We first went to Rosecliff, another Gilded Age summer "cottage" that was designed as a theatrical platform for Hermann and Teresa Oelrichs' extravagant parties and other events. Interestingly, it was used in the 1974 adaptation of The Great Gatsby as Mr. Gatsby's home. The place was much smaller than The Breakers, and thus the tour was shorter, so we all agreed upon visiting another site before heading over to lunch.
Our next stop was the famous Marble House. It was built for Mr. and Mrs. Vanderbilt in the late 1800s and also used as Mr. Gatsby's home in the 1974 movie.
After we were full and ready to sit for a few decades, we caught the bus back to Newport. The group and I decided to walk back to Brown because of the lack of buses during that time. We changed clothes, met up with our friends, and then walked to Indian Point Park for the Fourth of July festival.
We sat around talking, danced to the band playing music for everyone, and then waited for the fireworks show to begin. The place was packed: I can't count the number of times I had to squeeze between a mass of people to get from point A to point B. As the anticipated spectacle drew closer, I could feel an electric hum of excitement fill the air. Although I can't help but be disappointed by how environmentally and physically damaging fireworks can be, I couldn't deny the sense of childlike happiness I felt when I witnessed the first explosion of light.
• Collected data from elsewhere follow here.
## MgGaPSe (space group R3m)
r2SCAN+rVV10 results
E_f: -0.86 eV atom⁻¹

## ordered YbZr0.75Ti0.25O3 (space group P-1)
r2SCAN results
remark: the magnetic order is undecided
magnetic moment per atom: 0.00 μB per atom

## Zr2Mn2FeAl(112) (space group Cmcm)
r2SCAN results
γ_surf: 1.98 J/m^2

## YPbGe (space group Cmcm)
r2SCAN results
magnetic moment per atom: 0.00 μB per atom

## Ag2AuGe (space group Pmmn)
r2SCAN results
average volume per atom: 17.5 Å³ per atom

## Fe3NiAl4 (space group P4/mmm)
r2SCAN results
E_f: -0.34 eV atom⁻¹

## Hf3NiPt2(100) (space group Cmcm), no spin
r2SCAN results
E_vac − EF: 4.03 eV

## TlV3O8 (space group P21/m)
r2SCAN+rVV10 results
crystallographic density Dx: 5.13 g cm⁻³
signed distance to the hull of all other phases (positive above): -10 meV atom⁻¹
cohesive energy of the solid: 5.70 eV atom⁻¹

## Mg5TeSe3S (space group Cm), (101) surface
r2SCAN+rVV10 results
γ_surf: 0.52 J/m^2

## Sn(IO3)4 (space group P-1)
r2SCAN+rVV10 results
crystallographic density Dx: 5.21 g cm⁻³
signed distance to the hull of all other phases (positive above): 4 meV atom⁻¹
cohesive energy of the solid: 3.14 eV atom⁻¹

## Li2Cr2O7 (lithium dichromate) (space group Fdd2)
r2SCAN+rVV10 results
E_f: -1.99 eV atom⁻¹

## Y7Ni8AlF40 (space group P2)
r2SCAN+U results
E_f: -3.43 eV atom⁻¹

## Cu4S3 (space group P21212)
r2SCAN results
B0: 93 GPa

## NdInO3 (space group Pnma)
r2SCAN results
remark: without LO-TO splitting
highest optical phonon frequency at Γ: 615 cm^-1

## Cs2Pt3In5 (space group R-3m)
r2SCAN+rVV10 results
magnetic moment per atom: 0.00 μB per atom

## Mo2GeN (space group P-6m2)
r2SCAN results
magnetic moment per atom: 0.00 μB per atom

## Hf10InGa3C6Sb (space group P3m1)
PBEsol results
G-modulus: 93 GPa
E: 229 GPa

## Ba2GaTaO6 (space group P63mc)
r2SCAN results
E_f: -3.00 eV atom⁻¹

## Ti4Mo5Al23 (space group P4/mmm)
r2SCAN results
E_f: -0.35 eV atom⁻¹

## CaTi3VSiN3 (space group Cmcm)
r2SCAN results
B0: 126 GPa

## NaBaB6Se(100) (space group C2221)
r2SCAN results
ionisation energy: 2.77 eV

## WIr2 (space group P21/m)
r2SCAN results
mean energy for a set of vacant lattice sites: 2.46 eV

## AgHg (space group Pmma)
PBEsol results
E_f: 0.01 eV atom⁻¹

## Ag(BF4)F2 (space group P-1)
HSE06 results
calculated bandgap energy: 1.99 eV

I must say, the East Coast surely outdoes the West Coast in terms of display. The show was probably triple the amount of time the ones in the Bay Area are, and even more beautiful at that.
The end of the show was chaos, however. Everyone was scrambling to leave the park and get wherever they needed to go. We ourselves needed to make it back to our dorms in time for curfew. Despite the pushing and shoving, everything went just fine and everyone made it back home safe and sound.